● WORK TO BE COMPLETED:
According to the interview with Cognique's in-house copywriter given below, in what month and year did Hannah join the team?

● STUDY TEXT:

Back in June 2022, Hannah joined the Cognique team as our first ever in-house copywriter. A huge enthusiast about all things to do with reading and writing, we chat to Hannah to find out more about life outside of work, her role at Cognique, and what it takes to write great content.
What’s your role at Cognique?
I’m the first and (currently) only in-house Content Writer. I write any and all content that our clients need, which can be really varied. Blog posts, case studies, email marketing – it’s quite a broad spectrum.
Is there anything you particularly enjoy when you’re writing for a client?
I quite like writing a piece that’s very informative but easy to read. A lot of my work is simplifying concepts that people might find complicated, or processes that people might not quite understand how to do, and breaking it down step by step so it’s easily digestible – not just one big block of overwhelming data. My aim is to write something clear and informative that anybody could read and think, ‘Oh, I understand that.’
Do you have a process you go through when writing a piece of work?
I always start with research. It’s helpful to find several different websites or articles to read up on the subject I’m researching, so I can make sure they all align and the information is correct. Then it’s a process of trying to draw something valid and helpful from my research and breaking it down into well-spaced, readable sections. I feel separating information under different headings is a good way to lay things out, especially if it’s a big topic.
I also love the storytelling aspect of writing for clients, such as writing case studies for projects they’ve worked on. These pieces always have a narrative running through them, from the people who worked on the project to the results at the end.
Why did you want to work for Cognique? What interested you about the role?
The position at Cognique is an entirely content writing-based role, which I’ve never had before – so that was very exciting to me. It also looked as though Cognique had a broad range of clients and the role would involve hopping around from one thing to another, dipping in and out of different subjects and companies. This also sounded really good – a bit of variety keeps my brain engaged. All in all, they just looked like a nice bunch of people to work with!
How do you get in the zone for writing?
Music is excellent for getting me focused. Sometimes it helps to listen to one album or playlist each time I sit down to do a certain piece of work, because that’ll put me in the same headspace every time I’m writing it.

● RAW DATA:
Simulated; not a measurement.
{"formula": "LaAu6Al", "space_group": "P4/mmm", "property": "Bader charges", "method": {"name": "r²SCAN, with Bader's analysis of the density", "program": "our DFT code", "known_error": "In our tests on over 100 crystals, our DFT code's and VASP's mean charges of an element differed by 0.01 e in the median, and by about 0.3 e at most, in perchlorates, where our DFT code's match a calculation with all the electrons."}, "notes": ["A Bader charge is not an oxidation state: in a salt it's usually smaller, and in an alloy it also counts how the atoms share the space.", "Our own script averages the atoms' charges, and gives any maximum of the density on a bond between two like atoms of a non-metal or metalloid to those atoms.", "Electrons between the atoms, as in an electride, count as an atom's unless the density has a maximum there.", "The values leave out spin–orbit coupling."], "structure": {"cell": {"a": 4.135, "c": 9.665}, "sites": [["La", "1a", 0, 0, 0], ["Au", "2h", 0.5, 0.5, 0.1382], ["Au", "4i", 0, 0.5, 0.3388], ["Al", "1b", 0, 0, 0.5]], "relaxed_in": "r²SCAN", "starting_structure": "a calculated one from the Alexandria database"}, "values": {"mean_charges_e": {"La": 1.74, "Au": -0.64, "Al": 2.08}, "mean_basin_volumes_Å3": {"La": 22.0, "Au": 23.0, "Al": 5.5}}, "ground_state": {"method": "r²SCAN", "program": "our DFT code", "energy_above_hull_meV_per_atom": 73, "magnetic_order": "none"}, "run_times": {"this_property": ["Our DFT code, r²SCAN single point with Bader charges (8 atoms, 576 k-points): 18 s on 4 vCPUs (AMD EPYC)."]}}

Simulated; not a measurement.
{"formula": "RbNaSrBr4", "space_group": "P2_1/m", "property": "band gap", "method": {"name": "HSE06, without phonons or spin–orbit coupling, but for the values that name the coupling", "program": "dft"}, "structure": {"cell": {"a": 7.681, "b": 7.406, "c": 8.889, "beta": 101.09}, "sites": [["Rb", "2e", 0.1485, 0.25, 0.0696], ["Na", "2e", 0.3791, 0.25, 0.7021], ["Sr", "2e", 0.8201, 0.25, 0.5454], ["Br", "2e", 0.4273, 0.25, 0.4033], ["Br", "2e", 0.7206, 0.25, 0.8634], ["Br", "4f", 0.111, -0.0032, 0.7168]], "relaxed_in": "r²SCAN+rVV10", "starting_structure": "a calculated one from the Alexandria database"}, "values": {"band_gap_eV": 5.11, "gap_type": "direct", "valence_top_at": "Γ", "conduction_bottom_at": "Γ", "least_direct_gap_eV": 5.11, "band_gap_with_spin_orbit_eV": 5.03}, "ground_state": {"method": "r²SCAN+rVV10", "program": "dft", "energy_above_hull_meV_per_atom": 93, "band_gap_eV": 4.51, "magnetic_order": "none"}, "notes_on_the_results": {"notes": ["The gap with spin–orbit coupling is HSE06's, less the 0.08 eV that the coupling takes from the gap in r²SCAN on this structure."], "on_the_method": {"known_error": "In our tests on ten ionic halides to which it gave 4 to 6 eV, HSE06 was 1.1 to 2.6 eV narrower than the measured band gap."}}, "run_times": {"this_property": ["HSE06 single point with band energies (14 atoms, 12 k-points, bands at 7 k-points): 21 s on 16 vCPUs (Intel Xeon).", "r²SCAN single point (14 atoms, 3×3×3 k-mesh): 11 s on 4 vCPUs (Intel Xeon).", "r²SCAN single point (14 atoms, 80 k-points): 9 s on 16 vCPUs (Intel Xeon).", "r²SCAN single point with band energies (14 atoms, 3×3×3 k-mesh, bands at 75 k-points): 16 s on 16 vCPUs (Intel Xeon).", "r²SCAN single point with band energies (14 atoms, 3×3×3 k-mesh, bands at 5 k-points): 21 s on 4 vCPUs (Intel Xeon).", "r²SCAN+SOC single point with band energies (14 atoms, 3×3×3 k-mesh, with a search for the band edges over many further k-points): 18 s on 16 vCPUs (Intel Xeon).", "Together these used 19 vCPU-minutes.", "Of these, the runs added for a study of the band edges with spin–orbit coupling (methods run: r²SCAN, r²SCAN+SOC) used 14 vCPU-minutes.", "A calculation may also rest on runs that weren't added for it."]}}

● TASK SOLUTION:
June 2022